:: Excerpted passage
Using a function to parse/return the Nth field of a delimited column

Anandanvijay-804030, 2009-11-06 (first published: 2009-10-15)

Often, DBAs are kept busy with requests to assist users and developers get information from Point A to Point B in a hurry. Even with the vast array of Microsoft and third-party development tools available for SQL server, it sometimes is necessary to think outside of the box to get some data imported into a relational database, even if the process is less than efficient (and sometimes downright ugly)! Here is one function that I think many database administrators should have in their arsenal of adhoc scripts when called upon to assist with ETL activities and researching data transformation issues.
::::
→ Task to complete:
Answer these from the article on returning the Nth field of a delimited column.
(a) When was it first published?
(b) For which server are the Microsoft and third-party development tools said to be available?
(c) With what two things might database administrators be called upon to assist, according to the last sentence?
:: The data
ML-r2SCAN+U predicts that CaNiSe3 in R-3, #148 has an ε(0) of 20.0. ML-DFT (r2SCAN) predicts that the (001) surface of WAu in P4/nmm, #129 has a WF of 4.73 eV. an ML model of the study of adsorption in HSE06 (starting from r2SCAN's structures) gives the (001) surface of Sr2Ti5Sn4Rh6 in Immm, #71 a HSE06 adsorption energy of Cl of -2.13 eV. ML-DFT (r2SCAN) predicts that the (100) surface of CaAg2SnSe4 in I-4, #82 has a surface energy of 0.33 J m⁻². ML-DFT (r2SCAN) gives a crystalline MoOs gate electrode on amorphous ZrO2 (remark: a learned potential made the glass) an unrelaxed Wad of 2.89 J m⁻². ML-hybrid DFT (HSE06) predicts that RhTi3IrSe8 in C2, #5 has an estimated Eg of 0.09 eV. ML-r2SCAN+D3 gives amorphous S49Si9Se42 (remark: a learned potential made the glass) an estimated bandgap without tail states of 2.06 eV. ML-HSE06 on a learned potential's paths gives oxygen vacancy hopping in Lu3Cd2Cu6O11 in P-1, #2 (ion charge: -2, path: the easiest) a barrier height for migration of 0.85 eV. ML-r2SCAN+rVV10 predicts that non-crystalline SiBaON (33 at.% Si, 2.1 at.% Ba, 58.4 at.% O and 6.5 at.% N) (remark: a learned potential made the glass) has a dens. of 2.56 g cm⁻³. ML-hybrid DFT (HSE06) gives a missing vanadium atom (Va_V) in RbNa2VO4 in I-42m, #121 (remark: further charges may be stable) an acceptor ionization energy (0/−) of 3.61 eV. ML-PBEsol+U gives CrRu(BO3)2 in P2_1, #4 an ε(0) of 10.4. ML-DFT (PBEsol) predicts that the (10-12) surface of Ta2Si in P6_3/mmc, #194 has a surface energy of 2.65 J m⁻². ML-r2SCAN+rVV10 gives the (210) surface of SrHgTe2 in Pnma an ionization energy of 5.10 eV. ML-r2SCAN with HSE06 band edges gives HfNi2Ga on GaN(0001) (remark: this method failed a lab check) an n-type barrier height of 0.59 eV. ML-r2SCAN+rVV10 predicts that cubic LiBr (100) with a cubic BaZrO3 (100) overlayer (remark: this method failed a lab check) has an interfacial work of separation of 0.93 J m⁻². ML-DFT (r2SCAN) predicts that CrAlSe3 in P2_1/m, #11 (remark: without LO-TO splitting) has an ω_max(Γ) of 409 cm-1. ML-DFT (r2SCAN) gives a neutral missing phosphorus atom (v_P) in C4H10Cl2NOP in P2_1/c, #14 (P-rich) a defect formation enthalpy ΔHf of 5.06 eV. ML-DFT (r2SCAN) predicts that the (041) surface of Nb3V in Cmcm, #63 has a surface energy of 2.37 J m⁻². ML-r2SCAN+rVV10 gives RuAl (110) on top of GeO2 (101) (rutile structure) (remark: this method failed a lab check) an interfacial work of separation of 2.19 J m⁻². ML-DFT (r2SCAN) gives K2Sc3Tl3Bi2F20 in C2/c, #15 a shear elastic modulus of 18.4 GPa. ML-DFT (r2SCAN) predicts that Hf6NiP2 in P-62m, #189 has a room-temperature resistivity of 48 μΩ-cm. ML-r2SCAN+rVV10 predicts that Al2AmCl8 in P2/c has an E_form of -2.05 eV per atom. ML-DFT (r2SCAN) gives a HfNb gate electrode on amorphous Al2O3 (remark: a learned potential made the glass; this method failed a lab check) an effective work function of 3.71 eV. ML-r2SCAN, quasi-harmonic to first order gives Co2InSi2 in P-3m1, #164 a r²SCAN orientation-averaged coefficient of linear thermal expansion at 300 K of 10.4 ×10⁻⁶ K⁻¹. ML-r2SCAN+rVV10 predicts that Cs2AsTe2 in P2_12_12_1, #19 has a shear elastic modulus of 6.1 GPa. ML-r2SCAN+U and HSE06 predicts that CoCrF6 in R-3, #148 has an ε(0) of 5.79. ML-DFT (r2SCAN) predicts that a Hf3Mo gate electrode on amorphous ZrO2 (remark: a learned potential made the glass) has an unrelaxed Wad of 4.24 J m⁻². ML-hybrid DFT (HSE06) predicts that Tb6TcI10 in P-1, #2 (remark: 4f levels left out) has an estimated Eg of 0.46 eV. ML-r2SCAN+rVV10 with HSE06 band edges gives Cu (111) on top of ZrO2 (−111) (baddeleyite structure) an n-type barrier height of 1.55 eV. ML-DFT (r2SCAN) gives Sc4Co7Ge4 in P-43m, #215 a bulk modulus K of 137 GPa. ML-r2SCAN+rVV10 gives non-crystalline Se-Te-Si (31 at.% Te and 12 at.% Si, balance Se) (remark: a learned potential made the glass) a Young's modulus of elasticity of 14.6 GPa. ML-r2SCAN+rVV10 gives amorphous Al30H70 at 1.720 g/cm³ (remark: a learned potential made the glass) a formation energy E_f of -0.22 eV per atom.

| Compound | Symmetry | Case | Theory | Remark | Result |
|---|---|---|---|---|---|
| SnNbO3F | Pna21 | - | ML-r2SCAN | - | electron band mass 2.26 m0 |
| Zn0.1875Cd0.8125Se/In0.125Al0.875Sb on InP(001) | - | - | ML-HSE06+SOC | this method failed a lab check | VBO (Zn0.1875Cd0.8125Se relative to In0.125Al0.875Sb) -1.41 eV |
| ordered Rb1.5K0.5CeSe3 | C2/m, monoclinic | - | ML-r2SCAN+rVV10 | - | estimated electronic band gap 1.14 eV |
| Sm(OH)3 | Pm, monoclinic | (100) facet, from the bulk band edges | ML-HSE06 | 4f levels left out | IP 6.40 eV |
| Mg2GaF7 | P4_2/mnm, tetragonal | - | ML-r2SCAN | - | effective mass (holes) 7.9 m0 |
| a-HfO2 with an AlSi metal gate, with 2 O/nm² at the interface | - | - | ML-r2SCAN | a learned potential made the glass; this method failed a lab check | effective workfunction Φ_eff 3.55 eV |
| Ca2Ge3O8 | C2/m, monoclinic | calcium-site nitrogen, in the growth that favours it most | ML-r2SCAN with HSE06 band edges | further charges may be stable | formation energy (EF = Eg/2) 4.18 eV |
| TlAuCl4 | C2/c, monoclinic | - | ML-r2SCAN+rVV10 | - | heat of formation -0.78 eV/atom |
| Zn0.75Cd0.25Se0.6875Te0.3125/GaSb0.5As0.5 heterojunction on GaAs(001) | - | - | ML-HSE06+SOC | this method failed a lab check | CBO (GaAs0.5Sb0.5 relative to Zn0.75Cd0.25Se0.6875Te0.3125) 0.15 eV |
| CrCo5Ni2Mo | I4/mmm | - | ML-r2SCAN | - | plasma energy ħω_p 3.54 eV |
| 1L-PtS2 supported on Ru(0001) | - | - | ML-r2SCAN+rVV10 with HSE06 band edges | this method failed a lab check | n-SBH 1.26 eV |
| amorphous Se40Al30Zn30 oxide | - | - | ML-r2SCAN+rVV10 | a learned potential made the glass | formation energy -1.86 eV/atom |
| diamond(110)/Zr2Cu interface | - | - | ML-r2SCAN with HSE06 band edges | this method failed a lab check | n-SBH 4.36 eV |
| Ga0.75In0.25As/Ga0.5In0.5P heterojunction on In0.125Al0.875As(001) | - | - | ML-HSE06+SOC | this method failed a lab check | CBO (In0.5Ga0.5P relative to In0.25Ga0.75As) 0.43 eV |
| Ba3InIr6Pt2 | R3m, rhombohedral | - | ML-r2SCAN | - | rigidity modulus 46.5 GPa |
| Mg4Ru2O9 | P-3c1, trigonal | - | ML-r2SCAN | - | estimated electronic band gap 1.47 eV |
| cubic In2O3(100) on cubic Cs2PbCl6(100) | - | - | ML-r2SCAN+rVV10 with HSE06 band edges | - | VBO (In2O3 relative to Cs2PbCl6) 0.38 eV |
| ordered Sn0.75Si0.25Se | Pmc2_1, orthorhombic | - | ML-G0W0 with spin-orbit coupling | - | estimated electronic band gap 1.14 eV |
| Tl(0001) deposited on β-gallia-type Ga2O3(100) | - | - | ML-r2SCAN+rVV10 with HSE06 band edges | - | n-SBH 0.19 eV |
| Ag2MnSiO4 | Pmn2_1, orthorhombic | (110) facet | ML-r2SCAN+rVV10 | - | surface energy γ 0.73 J/m^2 |
| A15 V3Co | - | - | ML-r2SCAN | - | αV/3 at room temperature 6.6 ×10⁻⁶ K⁻¹ |
| AgPuCl6 | Cc, monoclinic | - | ML-HSE06 | - | estimated electronic band gap 1.38 eV |
| cubic ZnSe2(110) with a cubic HfC(100) overlayer, lattice match 4 | - | - | ML-r2SCAN+rVV10 with HSE06 band edges | this method failed a lab check | n-SBH 1.07 eV |
| 1L-Bi2Se3 supported on Pd(111) | - | - | ML-r2SCAN+rVV10 with HSE06 band edges | this method failed a lab check | n-SBH -0.49 eV |
| rhombohedral Al6Ge5(10-11) on trigonal Ag2BaS2(0001) | - | - | ML-r2SCAN+rVV10 with HSE06 band edges | - | VBO (Al6Ge5 relative to Ag2BaS2) 1.54 eV |
| Ac2FeAlO6 | C2/m | - | ML-HSE06 | - | estimated electronic band gap 3.58 eV |
| InCrGeO6 | P4_2nm, tetragonal | - | ML-r2SCAN+U | without LO-TO splitting | highest Γ-point phonon frequency 776 cm^-1 |
| P4/nmm HfSiS(001) on Fd-3m C(100) | - | - | ML-r2SCAN+rVV10 | this method failed a lab check | W_sep 1.13 J/m^2 |
| Pb in Rh at 650 K | - | - | ML-r2SCAN | - | grain boundary segregation free energy -0.87 eV |
| Zn0.8125Mg0.1875S0.0625Se0.9375/InP0.4375As0.5625 heterojunction on GaAs(001) | - | - | ML-HSE06+SOC | this method failed a lab check | VBO (Zn0.8125Mg0.1875S0.0625Se0.9375 relative to InAs0.5625P0.4375) -1.13 eV |
| C8H13F2N3O3S | P2_1, monoclinic | - | ML-r2SCAN+rVV10 | - | electron band mass 8.0 m0 |
| La3InS6 | R3, rhombohedral | - | ML-r2SCAN | - | rigidity modulus 17.8 GPa |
Properties predicted by machine learning

| crystal | space group | system | theory | remark | result |
|---|---|---|---|---|---|
| HoCo12B6 | R-3m | - | ML-DFT-r2SCAN | - | compression modulus 224 GPa |
| Ag₃IrGa₃ | #12 | - | ML-DFT-r2SCAN | - | formation energy -0.13 eV per atom |
| amorphous Mg48In28Sn15W9 oxide | - | - | ML-r²SCAN with HSE06's shift | a learned potential made the glass; this method failed a lab check | estimated Tauc band gap 3.48 eV |
| C₆Te | #2 | - | ML-DFT-r2SCAN | - | resistivity ρ at 300 K 18.6 μΩ·cm |
| boron orthophosphate (BPO₄) | #82 | Si dopant on a B site (Si(B)), at the chemical potential limit most favorable to the defect | ML-r²SCAN with HSE06 band edges | further charges may be stable | E_form (EF at midgap) 1.13 eV |
| MgAl₂In₂Se₃S₄ | #82 | (100)-oriented surface | ML-r²SCAN+rVV10 | - | valence band maximum below the vacuum level 6.31 eV |
| amorphous Hf0.9In0.1O1.95 on monolayer MoTe2 | - | - | ML-r²SCAN with hybrid band edges | a learned potential made the glass; this method failed a lab check | conduction band offset (CBO, Hf₀.₉In₀.₁O₁.₉₅ relative to MoTe₂) 1.44 eV |
| pyrite-type PtAs₂ (110) covered by hexagonal NiAs (101̄0) | - | - | ML-r²SCAN+rVV10 with HSE06 band edges | this method failed a lab check | electron injection barrier 0.28 eV |
| Mg₂Cd₆GeSe₉ | #43 | - | ML-vdW-DF3-opt2 | - | formation energy -0.63 eV per atom |
| Hf4Zr4PbN6 | Immm | - | ML-DFT-r2SCAN | - | resistivity ρ at 300 K 35.6 μΩ·cm |
| tin(IV) oxide (SnO₂) | #136 | Co dopant on an O site (Co(O)) | ML-DFT-r2SCAN | further charges may be stable | (0/−) level relative to the valence band maximum 2.94 eV |
| Ca2MnTaO6 | P21/m | - | ML-r²SCAN+U | - | estimated Eg 1.06 eV |
| amorphous SiO₂/HfO₂ stack with an oxide layer whose cations are 75% terbium and 25% boron | - | - | ML-DFT-r2SCAN | a learned potential made the glass; this method failed a lab check; the HfO2 is largely crystalline | shift in threshold voltage -0.330 V |
| ordered Cu₃Ta₀.₅Nb₀.₅Se₄ | #216 | W dopant on a Nb site (W(Nb)) | ML-DFT-HSE06 | further charges may be stable | (+/0) level relative to the valence band maximum 1.44 eV |
| Cu2CdSiTe4 | I-42m | (101) surface | ML-DFT-r2SCAN | - | surface formation energy 0.40 J/m2 |
| MgV₃O₇ | #62 | - | ML-DFT-HSE06 | - | estimated Eg 3.68 eV |
| amorphous HfO₂ with an AgHf metal gate, with 7 interfacial O atoms per nm² | - | - | ML-DFT-r2SCAN | a learned potential made the glass | W_sep (unrelaxed) 3.93 J/m2 |
| Ag2ZnSnTe2S2 | C2 | (10-1) surface | ML-DFT-r2SCAN | - | surface formation energy 0.34 J/m2 |
| Pt₂Ge contact on GaN (0001) | - | - | ML-r²SCAN with HSE06 band edges | this method failed a lab check | electron injection barrier 1.35 eV |
| Co2SnIn | Fm-3m | (110) surface | ML-DFT-r2SCAN | - | surface formation energy 1.00 J/m2 |
| Mn | Fm-3m | dilute Ta solute | ML-DFT-r2SCAN | - | heat of solution with respect to the pure elemental solute -0.03 eV |
| amorphous Hf79Al9Lu6Zr6 oxide | - | - | ML-r²SCAN+rVV10 | a learned potential made the glass | energy of formation ΔEf -3.69 eV per atom |
| infinite-layer SrNiO₂ | - | - | ML-PBEsol+U | - | electronic part of the relative permittivity (εel) 6.26 |
| Na3VSe4 | R3c | - | ML-r²SCAN+rVV10 | - | average electron effective mass 3.2 m₀ |
| ordered In₀.₅Al₀.₅ | #12 | neutral Al-site vacancy (V(Al)), Al-rich growth conditions | ML-DFT-r2SCAN | - | defect formation energy 0.24 eV |
| 1L h-BN/TiC (100) interface | - | - | ML-r²SCAN+rVV10 with HSE06 band edges | this method failed a lab check | electron injection barrier 3.08 eV |
| BaP₁₀ | #203 | - | ML-DFT-r2SCAN | - | r2SCAN high-frequency relative permittivity 8.3 |
| Ca₃Tm₂Ga₄S₁₂ | #66 | - | ML-r²SCAN+rVV10 | without LO-TO splitting | highest-frequency Γ mode without LO–TO splitting 413 cm^-1 |
| YB₂ contact on BP (110) | - | - | ML-r²SCAN with HSE06 band edges | this method failed a lab check | electron injection barrier 1.37 eV |
| Y₃Nd₉Pt₉Au₃Sb₁₄As₂ | #146 | - | ML-DFT-HSE06 | 4f levels left out | estimated Eg 0.25 eV |
| amorphous zinc gallium tin oxide (Ga/(Zn+Ga+Sn) = 0.41, Sn/(Zn+Ga+Sn) = 0.09) | - | - | ML-r²SCAN+rVV10 | a learned potential made the glass | energy of formation ΔEf -1.78 eV per atom |
| Sr5La9Mn6 | Pmmn | - | ML-DFT-r2SCAN | - | estimated Eg 0.00 eV |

1. two-layer CdBi2O4: ML-r2SCAN+rVV10 (remark: this method failed a lab check) W_sep 0.451 J m⁻²
2. RuAl(110) in contact with anti-anatase-type Mo2N(100): ML-r2SCAN+rVV10 (remark: this method failed a lab check) ideal work of separation 3.88 J m⁻²
3. O8 Ti1 Zr3 (P-1, No. 2): ML-DFT-HSE06 electronic contribution to the dielectric constant 4.84
4. TiPdGe/CdTe(110): ML-DFT-r2SCAN interfacial energy γ 0.81 J m⁻²
5. N6 Ti3 W1 (Cmc2_1, No. 36): ML-DFT-r2SCAN elastic shear modulus 84 GPa
6. Hf1 O4 Sr2 (P4_2/ncm, No. 138), Nb_Hf: an ML model of the study of a defect (r2SCAN, against HSE06's band edges, with one trapped carrier's self-interaction removed) (remark: further charges may be stable) defect formation energy at mid-gap under the most favorable growth conditions -0.18 eV
7. P3121 Te(10-10) on F-43m InP(110): ML-r2SCAN+rVV10 (remark: this method failed a lab check) ideal work of separation 0.51 J m⁻²
8. N in Al at 800 K: ML-DFT-r2SCAN Gibbs energy of GB segregation -0.32 eV
9. cubic RhSi(110)/cubic LaPd3(100) junction: ML-r2SCAN+rVV10 (remark: this method failed a lab check) ideal work of separation 3.47 J m⁻²
10. Sr9Ca3Si3GeO4 (Pnma): ML-DFT-r2SCAN isotopically pure average lattice thermal conductivity at 300 K (r2SCAN, BTE) 1.64 W/(m·K)
11. a-Zn0.52Si0.48O1.17N0.207: ML-DFT-r2SCAN (remark: a learned potential made the glass) ε(0) 8.4
12. I4/mcm W2B(101) on Pnma SrHfO3(010): ML-r2SCAN+rVV10 with HSE06 band edges (remark: this method failed a lab check) electron barrier height 2.12 eV
13. Si0.75Ge0.21875Sn0.03125–Ge heterointerface, pseudomorphic on Ge(110): ML-HSE06 with spin–orbit coupling (remark: this method failed a lab check) conduction band step from Si0.75Ge0.21875Sn0.03125 to Ge 0.28 eV
14. Na2 Se3 Sn1 Te1 Zn1 (Cm, No. 8): ML-r2SCAN+rVV10 (remark: without LO-TO splitting) maximum zone-center phonon frequency (no LO-TO splitting) 250 cm-1
15. β-(Al0.125Ga0.875)2O3–β-Al1.25In0.25Ga0.5O3 heterointerface, pseudomorphic on β-Al0.5Ga1.5O3(−201): an ML model of a dielectric-dependent hybrid with spin–orbit coupling (remark: this method failed a lab check) conduction band step from β-Al0.25Ga1.75O3 to β-Al1.25In0.25Ga0.5O3 0.58 eV
16. cubic V3Sb(111) contact to rhombohedral LiCoO2(10-14): ML-r2SCAN+rVV10 with HSE06 band edges (remark: this method failed a lab check) electron barrier height 1.43 eV
17. amorphous Ge25W9Te66: ML-r2SCAN with HSE06's shift (remark: a learned potential made the glass; this method failed a lab check) estimated Tauc-plot optical bandgap 0.65 eV
18. Ba1 Cu1 La3 (I4mm, No. 107): ML-DFT-r2SCAN elastic shear modulus 11.8 GPa
19. tetragonal MnO2(100)/cubic OsSi(110) junction: ML-r2SCAN+rVV10 (remark: this method failed a lab check) ideal work of separation 3.07 J m⁻²
20. PtGa2/CdSe(000-1): ML-DFT-r2SCAN interfacial energy γ 0.63 J m⁻²
21. As1 Er1 Pd1 (F-43m, No. 216): ML-DFT-r2SCAN (remark: 4f levels left out) estimated bandgap 0.13 eV
22. cubic Ar(110) on a tetragonal PrOI(001) substrate, lattice match 2: ML-r2SCAN+rVV10 with HSE06 band edges (remark: 4f levels left out) valence band step from PrOI to Ar -4.36 eV
23. β-Al0.75In0.5Ga0.75O3–β-Ga2O3 heterointerface, pseudomorphic on β-Al0.75In0.5Ga0.75O3(001): an ML model of a dielectric-dependent hybrid with spin–orbit coupling (remark: this method failed a lab check) conduction band step from β-Al0.75In0.5Ga0.75O3 to β-Ga2O3 -0.15 eV
24. Ba1 Mg2 O3(010) surface (Pmmn, No. 59): ML-r2SCAN+rVV10 VBM depth below vacuum 4.08 eV
25. two-layer Mo6AgTe6: ML-r2SCAN+rVV10 (remark: this method failed a lab check) W_sep 0.348 J m⁻²
26. ZnO (P63mc), Li on Zn's site: an ML model of the study of a defect (r2SCAN, against HSE06's band edges, with one trapped carrier's self-interaction removed) (remark: further charges may be stable) defect formation energy at mid-gap under the most favorable growth conditions 0.77 eV
27. C1 O2 (Pa-3, No. 205), As_O: an ML model of the study of a defect (r2SCAN+rVV10, against HSE06's band edges) (remark: further charges may be stable) defect formation energy at mid-gap under the most favorable growth conditions 4.10 eV
28. Al1 Na1 S2 (I-42d, No. 122): ML-DFT-HSE06 estimated bandgap 4.71 eV
29. Al2 K4 Se5 (Pna2_1, No. 33): ML-r2SCAN+rVV10 electron band mass 0.32 m_0
30. C1 N1 Ta2 W2 (P1, No. 1): ML-DFT-r2SCAN formation energy from the elements -0.57 eV atom⁻¹
31. La4 Li1 Te3(121) surface (P2/c, No. 13): ML-r2SCAN+rVV10 surface energy per unit area 0.67 J m⁻²
32. Bi2 Mn1 O6 Zn1 (R3, No. 146), absolute temperature 300 K: ML-r2SCAN+U κL (isotopically pure) 2.70 W/(m·K)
::::
→ Answer to the problem:
(a) 2009-10-15
(b) SQL server
(c) ETL activities and researching data transformation issues